Jonathan Perkins perkinjo at cse.ohio-state.edu
Tue Jun 30 11:21:43 EDT 2009


On Tue, Jun 30, 2009 at 04:21:08PM +0200, Michael Rapson wrote:
> Hi there,
> 
> The exotic thing about the architecture is that everything dates from
> 2006. It is an IBM e1350 Cluster with AMD Opteron processors (x86_64)
> but it was commissioned in 2006 and the software has been left as is
> since then. (Only the original software is supported fully).

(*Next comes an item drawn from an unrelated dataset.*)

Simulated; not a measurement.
{"formula": "Hg3S2F2", "space_group": "I2_13", "property": "lattice thermal conductivity", "of": {"temperature_K": 300}, "method": {"name": "the phonons' Boltzmann equation with three-phonon, four-phonon and isotope scattering, and wave-like tunnelling between branches, on forces from r²SCAN", "program": "The DFT code, phono3py 4.13 and FourPhonon 1.3, with our own scripts for the force constants", "known_error": "In our tests near 300 K, some in PBEsol, crystals that were too anharmonic for this method or had imaginary modes came out at 0.3 to 4 times the measured value."}, "notes": ["Wavevectors q are in the reciprocal axes of the conventional cell.", "The values leave out spin–orbit coupling.", "The remaining notes are on the crystal's structure and ground state.", "The gap in r²SCAN is typically 20 to 30% too narrow, by our tests."], "caution": "Some of these results are doubtful; see the notes after them.", "values": {"conductivity_W_per_m_K": null}, "structure": {"cell": {"a": 8.183}, "sites": [["Hg", "12b", 0.3278, 0, 0.25], ["S", "8a", 0.2887, 0.2887, 0.2887], ["F", "8a", 0.033, 0.033, 0.033]], "relaxed_in": "r²SCAN", "starting_structure": "a measured one from the Crystallography Open Database"}, "ground_state": {"method": "r²SCAN", "program": "dft", "energy_above_hull_meV_per_atom": 0, "magnetic_order": "none"}, "notes_on_the_results": {"notes": ["The conductivity isn't settled, since at 300 K the calculated widths of its phonons are on average 55.2% of their frequencies, counting none as over 100%, and we trust this perturbation theory only up to 8%. Without four-phonon scattering, whose calculated rates are unsure once they are so high, the mean width would be 27.6%. The fitted force constants give no imaginary phonon.", "The solution itself came to 0.35 W/(m K), as a mean over directions. That and the figures below may be far off, and count as no values. In our tests, crystals that were too anharmonic mostly came out at 0.4 to 0.9 times their measured conductivities, but CuI at 4 times. The force constants were fitted to the forces in 86 randomly displaced supercells, with Born charges found by perturbation theory with r²SCAN.", "The heat capacity is 1.99 MJ/(m³ K). In displacements as large as classical thermal motion's, the cubic forces are 25% of the harmonic ones. The strongest bonds set that figure, which says little of a loosely held atom. Over all the modes, most of which carry little heat, the phonons' widths are on average 55.2% of their frequencies, and would be 27.6% without four-phonon scattering. Four-phonon collisions make 51% of the scattering of those that carry the heat.", "Half of the heat is carried by phonons below 25 cm⁻¹, and nine tenths below 310, in a spectrum that reaches 337 and whose widest gap runs from 205 to 275. Half is carried by free paths of over 0.82 nm, in modes that hold 0.63% of the heat capacity. Half is carried by phonons that are faster than 0.91 km/s, and half by those that live longer than 0.62 ps. These medians follow whichever modes still carry the heat, so more scattering can raise them.", "By frequency, in steps of 50 cm⁻¹ from zero, the shares of the heat are 65, 7, 2, 5, 0, 9 and 12%. By branch, counted from the lowest at each wavevector, the first 6 carry 16, 29, 6, 1, 2 and 9%, and the other 36 together 38%.", "These are the 8 modes with the largest shares of the heat on this mesh of 729 wavevectors, each with its number of equivalent wavevectors, its frequency, speed and lifetime, and their joint share: branch 2 at q = (1/9, 1/9, 0), ×12, 11 cm⁻¹, 1.6 km/s, 12 ps, 20.3%; branch 1 at q = (1/9, 1/9, 0), ×12, 6 cm⁻¹, 0.91 km/s, 19 ps, 10.2%; branch 3 at q = (1/9, 1/9, 0), ×12, 15 cm⁻¹, 2.2 km/s, 1.3 ps, 4.2%; branch 6 at q = (2/9, 1/9, 1/9), ×24, 27 cm⁻¹, 2.1 km/s, 0.71 ps, 2.9%; branch 2 at q = (2/9, 0, 0), ×6, 8 cm⁻¹, 1.1 km/s, 9.0 ps, 2.7%; branch 1 at q = (2/9, 1/9, 1/9), ×24, 13 cm⁻¹, 1.3 km/s, 1.5 ps, 2.3%; branch 2 at q = (2/9, 1/9, 1/9), ×24, 15 cm⁻¹, 1.4 km/s, 1.2 ps, 2.0%; branch 6 at q = (2/9, 0, 0), ×6, 25 cm⁻¹, 2.4 km/s, 0.93 ps, 1.4%. The modes nearest Γ also stand for the longer waves that the mesh misses, so their shares, and those of the lowest frequencies, depend on the mesh. The four-phonon rates are sampled at random, so the lifetime and share of a mode that is scattered mostly that way can be far off.", "It would be 28% higher without four-phonon scattering, the same with one isotope of each element, and the same by relaxation times, which treat every collision as resisting the flow. Tunnelling between modes gives 80% of it, or 0.28 W/(m K), which is left out of the shares of the heat above. Our own correction for the longest sound waves, which phono3py's mesh samples poorly, gives 3% of the conductivity. In grains of 100 nm, whose walls scatter every phonon, it is 0.34 W/(m K), or 97% as much. That includes 0.28 W/(m K) of tunnelling, which was calculated again with the walls' scattering added to the modes' widths. Of the heat in those grains, tunnelling aside, half is carried below 27 cm⁻¹ and nine tenths below 311, and the lowest three branches carry 46%. Tunnelling isn't calculated again for the mean values without four-phonon scattering and with one isotope of each element, but is held at 0.28 W/(m K).", "By the fitted force constants, the lowest optical mode at Γ is 21 cm⁻¹, with 98% of its kinetic energy on Hg; and the lowest mode of the waves that double the cell, at N, is 16 cm⁻¹, moving the atoms mostly across the wavevector, with 97% of its kinetic energy on Hg. Under 40 cm⁻¹ the fit can be off by tens of cm⁻¹, and can hide a weak instability. A mode can be low because its atoms are heavy, so these shares needn't show which atom is held most loosely.", "At 300 K its phonons are strongly damped. Heat then also shifts their frequencies, which is left out, and can change the value by a third or more.", "A separate calculation of its harmonic spectrum, by frozen waves, found no imaginary mode at its own wavevectors."]}, "run_times": {"this_property": ["Drawing of randomly displaced supercells: 2 s on 4 vCPUs (AMD EPYC).", "r²SCAN single point, 58 runs: from 8 s (42 atoms, 2×2×2 k-mesh) to 23 s (70 atoms, 9 k-points) on 16 vCPUs (AMD EPYC), summing to 12 min.", "r²SCAN single point, 32 runs: from 17 s (56 atoms, 2 k-points) to 38 s (56 atoms, 4 k-points) on 4 vCPUs (AMD EPYC), summing to 14 min.", "r²SCAN DFPT permittivity and Born charges with their ground state (14 atoms, 4×4×4 k-mesh, further k-points of its own for the field's response): 18 s on 16 vCPUs (AMD EPYC).", "phono3py and FourPhonon, phonon Boltzmann transport with three-phonon scattering and randomly sampled four-phonon processes, after a fit of force constants to given forces (14 atoms, 729 three-phonon q-points): 3.9 min on 16 vCPUs (AMD EPYC).", "Together these used 5.3 vCPU-hours."]}}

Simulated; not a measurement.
{"formula": "V2FeNi", "space_group": "P4/mmm", "property": "relaxed structure and formation energy", "method": {"name": "r²SCAN", "program": "dft", "known_error": "On magnetic metals in our tests, it missed measured formation enthalpies by 0.08 eV per atom and volumes by 2% on average. Its competing phases and elements may have used any of our builds. Put on one zero, their energies agreed within 0.13 meV per atom in nine of ten, but about one magnetic run in fifty ended in another state."}, "notes": ["A learned potential took the relaxation's first steps, and DFT finished it. No distortion of lower symmetry was looked for, except any that an order of spins or orbitals brings, so the crystal may be unstable against one.", "The hull is built from a list of measured and predicted phases of these elements, in the same method. Most of those were relaxed by a learned potential and then loosely by DFT, which in a few left the potential's cell as it was.", "In our tests the cohesive energies of 22 transition metals missed by 0.4 eV per atom on average, and a compound carries its elements' errors in proportion.", "The states at the Fermi level are averaged over about 0.1 eV.", "The formation energy is relative to bcc V, ferromagnetic bcc Fe and ferromagnetic fcc Ni.", "Our list of phases has no other structure of this formula, so none was compared.", "r²SCAN puts the magnetic metals Cr, Fe and Co too low in energy beside many of their compounds, so one that has been made can seem unstable, most of all where that element is among its competing phases. In our tests, the formation energies of CoSb, Co₂P, Zr₂Co, HfCo₂, FeGe, FeSi and Cr₃Si lay about 0.1 to 0.2 eV per atom above measured ones, but those of Pt's alloys with Cr or Fe (CrPt₃, FePt, FePt₃ and Fe₃Pt) lay about as far below.", "r²SCAN can give a metal moments that are too large, or that the real one lacks, and can choose the wrong order."], "caution": "Some of these results are doubtful; see the notes after them.", "values": {"formation_energy_eV_per_atom": -0.037, "energy_above_hull_meV_per_atom": 131, "cohesive_energy_eV_per_atom": 4.7, "band_gap_eV": 0.0, "states_at_fermi_level_per_eV_per_atom": 1.12, "unenhanced_sommerfeld_coefficient_mJ_per_K2_per_mol_of_atoms": 2.64, "density_g_per_cm3": 7.21, "volume_Å3_per_atom": 12.45, "magnetic_order": "ferrimagnetic", "kind_of_order_is_decided_in_this_method": true, "net_moment_μB_per_formula_unit": 1.81, "dimensions_of_bonding": 3, "is_polar": false, "nearest_neighbours_Å": {"V–Fe": 2.53, "V–Ni": 2.53}, "neighbours": {"V": "4 Fe at 2.53 Å, 4 Ni at 2.53 Å and 6 V (1 at 2.83, 1 at 2.85 and 4 at 2.96 Å)", "Fe": "8 V at 2.53 Å, 2 Ni at 2.84 Å and 4 Fe at 2.96 Å", "Ni": "8 V at 2.53 Å, 2 Fe at 2.84 Å and 4 Ni at 2.96 Å"}, "lowest_mixture_of_other_formulas": [{"formula": "V3Ni2", "space_group": "P2/m", "share_of_atoms": 0.625, "formation_energy_eV_per_atom": -0.192, "structure_is_from": "the Materials Project"}, {"formula": "VFe2", "space_group": "I4/mmm", "share_of_atoms": 0.375, "formation_energy_eV_per_atom": -0.127, "structure_is_by_analogy": true}], "energy_above_that_mixture_meV_per_atom": 131}, "structure": {"cell": {"a": 2.963, "c": 5.676}, "sites": [["V", "2g", 0, 0, 0.2492], ["Fe", "1c", 0.5, 0.5, 0], ["Ni", "1d", 0.5, 0.5, 0.5]], "relaxed_in": "r²SCAN", "before_relaxation": {"source": "a calculated one from the Alexandria database", "space_group": "P4/mmm", "cell": {"a": 2.63, "c": 6.909}, "sites": [["V", "2g", 0, 0, 0.2351], ["Fe", "1c", 0.5, 0.5, 0], ["Ni", "1d", 0.5, 0.5, 0.5]]}}, "notes_on_the_results": {"notes": ["The crystal's relaxation moved far from the starting structure."]}, "run_times": {"relaxation_and_ground_state": ["The learned potential PET-OMat, first guess at the structure, which DFT may not use (4 atoms): 12 s on 4 vCPUs (AMD EPYC).", "r²SCAN single point, 39 runs: from 6 s (4 atoms, 845 k-points, spin-polarised, light settings) to 91 s (8 atoms, 400 k-points, spin-polarised, light settings) on 4 vCPUs (Intel Xeon), summing to 16 min.", "r²SCAN single point (8 atoms, 2,352 k-points, spin-polarised): 61 s on 16 vCPUs (Intel Xeon).", "r²SCAN relaxation, 5 runs (4 atoms): from 24 s (768 k-points, 6 steps) to 63 s (726 k-points, spin-polarised, 10 steps) on 4 vCPUs (Intel Xeon), summing to 3.6 min.", "r²SCAN relaxation, 8 runs (spin-polarised): from 11 s (4 atoms, 4,096 k-points, 4 steps) to 91 s (4 atoms, 4,410 k-points, 13 steps) on 16 vCPUs, summing to 5.0 min.", "r²SCAN single point, 3 runs (spin-polarised, light settings): from 54 s (8 atoms, 392 k-points) to 1.7 min (4 atoms, 588 k-points) on 4 vCPUs (Intel Xeon), summing to 4.2 min.", "r²SCAN single point with band energies (4 atoms, 4,096 k-points, bands at 364 k-points, spin-polarised): 12 s on 16 vCPUs (Intel Xeon).", "Together these used 3.2 vCPU-hours."]}}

In
> particular it is still using OFED version 1.1.

I wouldn't think that this would cause a problem.  Can you try using a
fresh copy of the source (perhaps last night's tarball) and give it a
run through.

> 
> There is an existing MVAPICH installation on the machine (version
> 0.9.8 apparently) which I have used to compare my new build against,
> in particular getting those parameters I mentioned, but I need to use
> more recent gcc compilers for some of my code. (The gcc version on the
> machine is 3.3.3.) I have figured out / borrowed from other
> applications a good submit script for the old MVAPICH install (pasted
> below) but as I say this method of running the executable gives a
> 'Child exited abnormally!' error (slightly better than when I use
> mpirun_rsh -rsh alternative where I get permission denied messages).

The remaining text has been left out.